Ray McGovern put forward the second initiative, alluded to above. He addressed directly the immediate dire situation in Israel, with the Israeli Defense Forces ready to launch a ground invasion of Gaza—which would result in genocide against the Palestinians. According to McGovern, to prevent this “you need a tourniquet, not a bandage; you need to stop the bleeding and stop the awful prospect of what happens when genocide begins.”

So how is this to be accomplished? Because the United States is no longer the powerful force it once was—unable to force its will on the rest of the world—Russia, China, the BRICS-Plus and other nations of the Global South should use the UN General Assembly as a mechanism to enforce UN Security Council Resolution 242 to “prevent the bloodbath that would accompany genocide.”

Mrs. LaRouche wholeheartedly welcomed this initiative. She suggested that an online petition in support of Resolution 242 be created and that members of the IPC launch a mobilization to take the Resolution to all the elected officials of their respective nations for endorsement and demand that the United Nations finally enforce the Resolution to prevent the genocide of the Palestinian people. This should be combined with endorsement of a recent statement from Brazil and China demanding an international peace conference to resolve the Israeli-Palestinian conflict.

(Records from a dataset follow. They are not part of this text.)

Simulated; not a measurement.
{"formula": "K2Mo3As3", "space_group": "P-6m2", "property": "Bader charges", "method": {"name": "r²SCAN+rVV10, with Bader's analysis of the density", "program": "our DFT code", "known_error": "In our tests on over 100 crystals, our DFT code's and VASP's mean charges of an element differed by 0.01 e in the median, and by about 0.3 e at most, in perchlorates, where our DFT code's match a calculation with all the electrons."}, "notes": ["A Bader charge is not an oxidation state: in a salt it's usually smaller, and in an alloy it also counts how the atoms share the space.", "Our own script averages the atoms' charges, and gives any maximum of the density on a bond between two like atoms of a non-metal or metalloid to those atoms.", "Electrons between the atoms, as in an electride, count as an atom's unless the density has a maximum there."], "structure": {"cell": {"a": 10.086, "c": 4.424}, "sites": [["K", "1a", 0, 0, 0], ["K", "3k", 0.2054, 0.7946, 0.5], ["Mo", "3j", 0.7604, 0.2396, 0], ["Mo", "3k", 0.5777, 0.4223, 0.5], ["As", "3j", 0.4931, 0.5069, 0], ["As", "3k", 0.8416, 0.1584, 0.5]], "relaxed_in": "r²SCAN+rVV10", "starting_structure": "a calculated one from the Open Quantum Materials Database"}, "values": {"mean_charges_e": {"K": 0.77, "Mo": 0.53, "As": -1.04}, "mean_basin_volumes_Å3": {"K": 23.0, "Mo": 15.3, "As": 34.3}}, "ground_state": {"method": "r²SCAN+rVV10", "program": "our DFT code", "energy_above_hull_meV_per_atom": 0, "magnetic_order": "none"}, "run_times": {"this_property": ["Our DFT code, r²SCAN+rVV10 single point with Bader charges (16 atoms, 275 k-points): 22 s on 16 vCPUs (AMD EPYC)."]}}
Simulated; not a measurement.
{"formula": "CaMoO4", "space_group": "I4_1/a", "property": "pair of antisites", "of": {"defect": "Ca and Mo on each other's sites", "ends_as": "another defect, in which an exchanged atom lies far from the site that it was given", "charge": 0}, "method": {"name": "r²SCAN supercell, relaxed in a fixed cell", "program": "dft", "known_error": "It wasn't checked against measurement; in seven tests a larger cell changed it by up to 0.34 eV, and may change it by more where the two atoms aren't neighbours or leave their sites."}, "notes": ["Two nearby atoms of unlike elements, from among Ca and Mo, were exchanged in a supercell of 60 atoms that repeats every 10.0 Å, and all atoms were relaxed in the fixed cell.", "Only the neutral defect was calculated, though in a crystal with a gap a charged one may cost less.", "The remaining notes are on the crystal's structure and ground state.", "In a wide-gap oxide of Ti, V, Nb, Ta, Mo or W, the gap in r²SCAN is typically 0 to 15% below the measured edge of absorption, by our tests."], "caution": "Some of these results are doubtful; see the notes after them.", "values": {"energy_to_exchange_two_nearby_atoms_eV": 5.68}, "structure": {"origin_choice": 2, "cell": {"a": 5.226, "c": 11.383}, "sites": [["Ca", "4a", 0, 0.25, 0.125], ["Mo", "4b", 0, 0.25, 0.625], ["O", "16f", 0.1506, 0.0075, 0.7097]], "relaxed_in": "r²SCAN", "starting_structure": "a measured one from the Crystallography Open Database"}, "ground_state": {"method": "r²SCAN", "program": "dft", "energy_above_hull_meV_per_atom": 0, "magnetic_order": "none"}, "notes_on_the_results": {"notes": ["The cheapest pair is Ca–Mo (3.70 Å), whose exchange takes 5.68 eV.", "The exchanged Mo ends 1.1 Å from the site that it was given, so the energy is that of what the swap turns into, and not of a plain pair of antisites. The distances that shorten by 0.4 Å or more, to under 3.6 Å, are 3 Mo–O from 2.46 to 1.77 Å, 1 Mo–O from 2.91 to 1.79 Å, 1 Mo–O from 2.46 to 1.92 Å, 3 Mo–O from 2.91 to 2.03 Å, 1 Ca–Mo from 3.70 to 3.29 Å, 4 Ca–Mo from 3.86 to 3.32 Å and 12 more, which may include new bonds. Besides, 2 Mo and 5 O move by 0.6 to 1.1 Å.", "The crystal's gap in r²SCAN is 3.80 eV, and the swap leaves 2.0 electrons in it, about 0.4 eV above the valence band, and 6.0 empty states in it, about 3.1 eV above the valence band (from 2.9 to 3.3 eV in this cell). Further empty levels lie down to about 0.3 eV under the conduction band, and further filled levels lie up to about 0.2 eV above the valence band.", "A learned potential (PET-OMat) gave DFT its first guesses. It also pushed the atoms around this pair to look for other minima, and the lowest that it reached in that way led DFT to a higher form. Also relaxed: Ca–Mo (3.86 Å), 0.58 eV higher; Ca–Mo (3.70 Å) from a pushed guess, 1.02 eV higher.", "The remaining notes are on the crystal's structure and ground state.", "Learned potentials relaxed some other structures of this formula and put them higher, and DFT didn't calculate them, so one may still be lower."]}, "run_times": {"this_property": ["The learned potential PET-OMat, relaxations of a supercell with an antisite pair (60 atoms, 2 defect positions): 75 s on 16 vCPUs (Intel Xeon).", "r²SCAN relaxation in a fixed cell, 4 runs (60 atoms, 2×2×2 k-mesh): from 1.7 min (7 steps) to 2.8 min (15 steps) on 16 vCPUs (AMD EPYC), summing to 8.5 min.", "r²SCAN single point, 7 runs (60 atoms): from 33 s (3×3×3 k-mesh) to 65 s (2×2×2 k-mesh, spin-polarised) on 16 vCPUs (AMD EPYC), summing to 5.5 min.", "r²SCAN single point, 2 runs (12 atoms): 4 s (40 k-points) and 7 s (135 k-points) on 4 vCPUs.", "Together these used 4.1 vCPU-hours.", "Its runs, timed or not, include those on the perfect crystal."]}}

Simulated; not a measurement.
{"formula": "Sc2Rh5InB2", "space_group": "P4/mbm", "property": "plasma frequency and Fermi velocity", "method": {"name": "r²SCAN", "program": "The DFT code and BoltzTraP2 26.3.1", "known_error": "In our tests on 28 metals, its plasma frequencies missed the measured ones by 13% in the median and were mostly too high, most of all in the magnets Fe and FeSn, at 1.7 and 2.6 times the measured."}, "notes": ["BoltzTraP2 interpolated the bands from 525 irreducible k-points. The sums over the Fermi surface are at 300 K, without spin–orbit coupling. The plasma frequency is Drude's, unscreened. All electrons are taken to have one mean free path λ, which isn't calculated. Correlations that make electrons heavier are left out."], "structure": {"cell": {"a": 9.412, "c": 3.117}, "sites": [["Sc", "4g", 0.1746, 0.6746, 0], ["Rh", "2c", 0, 0.5, 0.5], ["Rh", "8j", 0.0716, 0.2241, 0.5], ["In", "2a", 0, 0, 0], ["B", "4g", 0.3773, 0.8773, 0]], "relaxed_in": "r²SCAN", "starting_structure": "a calculated one from the Alexandria database"}, "values": {"plasma_frequency_eV": 2.6, "rms_fermi_velocity_1e5_m_per_s": 3.83, "resistivity_times_mean_free_path_1e-16_ohm_m2": 29.6, "lowest_plasma_frequency_eV": 2.05, "highest_plasma_frequency_eV": 3.45, "resistivity_times_mean_free_path_along_best_axis_1e-16_ohm_m2": 17.7, "resistivity_times_mean_free_path_along_worst_axis_1e-16_ohm_m2": 44.6}, "ground_state": {"method": "r²SCAN", "program": "dft", "energy_above_hull_meV_per_atom": 0, "magnetic_order": "none"}, "notes_on_the_results": {"notes": ["The plasma frequency is 2.05 eV in the ab plane and 3.45 along c, with a root mean square of 2.60. On their own k-mesh, these sums have 0.24 states per eV and atom at the Fermi level.", "The resistivity times λ is 44.6 × 10⁻¹⁶ Ω m² in the ab plane and 17.7 along c, with a harmonic mean of 29.6."]}, "run_times": {"this_property": ["r²SCAN single point with band energies, 7 runs (20 atoms, 162 k-points): from 7 s (bands at 42 k-points) to 47 s (bands at 320 k-points) on 16 vCPUs, summing to 3.2 min.", "BoltzTraP2, band interpolation and Boltzmann transport, 4 runs (20 atoms): from 3 s (12 bands, 42 irreducible k-points) to 4 s (14 bands, 525 irreducible k-points) on 4 vCPUs (Intel Xeon), summing to 13 s.", "Together these used 52 vCPU-minutes."]}}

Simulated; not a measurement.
{"series": "Local modes of N_i–N_i(+2) across hosts", "what_changes": "the host", "about": "These values are gathered from the members' own records, and the series may have further members that aren't given here. A pair of members is compared in the methods that have both. The methods disagree on it if two put it in opposite orders, each by more than any stated margin, and it's otherwise too close to tell if one is within that margin. Signs are counted likewise. A percentage is null where the mean size is within the margin. Agreement between methods doesn't show that they're right.", "quantities": [{"quantity": "the harmonic wavenumber of the highest local vibrational mode of the defect's light atoms and their neighbours, in cm⁻¹", "methods_and_checks": ["Plane-wave PAW DFT in VASP, by finite displacements, in cells of 64 to 224 sites. Each method relaxes the defect itself, on one fixed lattice. A mode counts as local only outside the host's phonon bands, so a defect with none may still vibrate faster than one whose mode lies in a gap between them. Another method's value is for the mode that is highest in r²SCAN, though it may not be that method's own highest. It's r²SCAN's value times their ratio, which may be from a smaller cell or fewer k-points. A small v is a vacancy. For modes of heavier atoms, r²SCAN passed a check against 45 measured lines in semiconductors, with none in an oxide. It found no mode for one. Its harmonic values of the rest were 2.0% off on average and 9% at worst, and its changes between defects in one host were 8% off, with the right sign in 269 of the 270 that were over 3%. HSE06 was about 2% off, and PBEsol and RPBE 3 to 4% too low."], "members": [{"member": "monoclinic HfO₂", "note": "In r²SCAN it lies 105% above the host's phonon bands. The light atom with the largest share is N (52%), which is nearest to N at 1.22 Å and O at 1.31 Å.", "r²SCAN": 1681.0, "HSE06": 1777.0, "PBEsol": 1648.0, "RPBE": 1640.0}, {"member": "wurtzite GaN", "note": "In r²SCAN it lies 87% above the host's phonon bands. The light atom with the largest share is N (57%), which is nearest to N at 1.28 Å and N at 1.34 Å.", "r²SCAN": 1387.0, "HSE06": 1496.0, "PBEsol": 1387.0, "RPBE": 1365.0}], "agreement": {"margin": 10.0, "all methods": {"on_each_member's_sign": {"agree": 2, "disagree": 0}, "on_each_pair's_order": {"agree": 1, "disagree": 0}}, "HSE06 against r²SCAN": {"on_each_member's_sign": {"agree": 2, "disagree": 0}, "on_each_pair's_order": {"agree": 1, "disagree": 0}, "mean_difference": 102.0, "mean_absolute_difference_as_percent_of_the_mean_size": 6.7, "mean_absolute_difference_in_changes_between_members_as_percent_of_their_mean_size": 4.4}, "PBEsol against r²SCAN": {"on_each_member's_sign": {"agree": 2, "disagree": 0}, "on_each_pair's_order": {"agree": 1, "disagree": 0}, "mean_difference": -16.5, "mean_absolute_difference_as_percent_of_the_mean_size": 1.1, "mean_absolute_difference_in_changes_between_members_as_percent_of_their_mean_size": 11.2}, "RPBE against r²SCAN": {"on_each_member's_sign": {"agree": 2, "disagree": 0}, "on_each_pair's_order": {"agree": 1, "disagree": 0}, "mean_difference": -31.5, "mean_absolute_difference_as_percent_of_the_mean_size": 2.1, "mean_absolute_difference_in_changes_between_members_as_percent_of_their_mean_size": 6.5}}}]}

Economic Development Is the Key to Peace

In her closing remarks, Mrs. LaRouche came back to the necessity of a New Development and Security Architecture to address the needs of all people:

For those of you who have read [the proposal], it does have this whole idea of a new financial and credit system, economic development, uplifting poverty, a health system in every country, universal education in every country. That is what the Middle East needs most. Because the plight of the Palestinians, especially in Gaza but also the West Bank [as well as] Yemen, Syria, Afghanistan, Iraq; all these countries are suffering from an unbelievable poverty!

She described Lyndon LaRouche’s 1975 economic development plan for Southwest Asia called “The Oasis Plan” [see elsewhere in this issue—ed.] based on the idea that peace between the Arabs and the Israelis could only happen if there was joint economic development for all. She recounted how her husband had warned in 1993 that the Oslo Accords would only function if immediate measures were taken to improve the economic conditions of the people through development—measures sabotaged by the World Bank, causing the Accords to fail. She ended by reemphasizing the urgency of her proposal for a New Security and Development Architecture as a viable pathway to peace through economic development.

It can be stated emphatically that the “public” IPC meeting format did in fact create a “big splash,” with a major increase from prior weeks in the number of people participating. Mrs. LaRouche made clear, however, that this process of increasing the size of the IPC must accelerate; “That we really keep expanding, expanding, expanding.” She urged everybody to recruit more organizations and people in the immediate days and weeks ahead because the IPC “must become so powerful that nobody can ignore our voice.”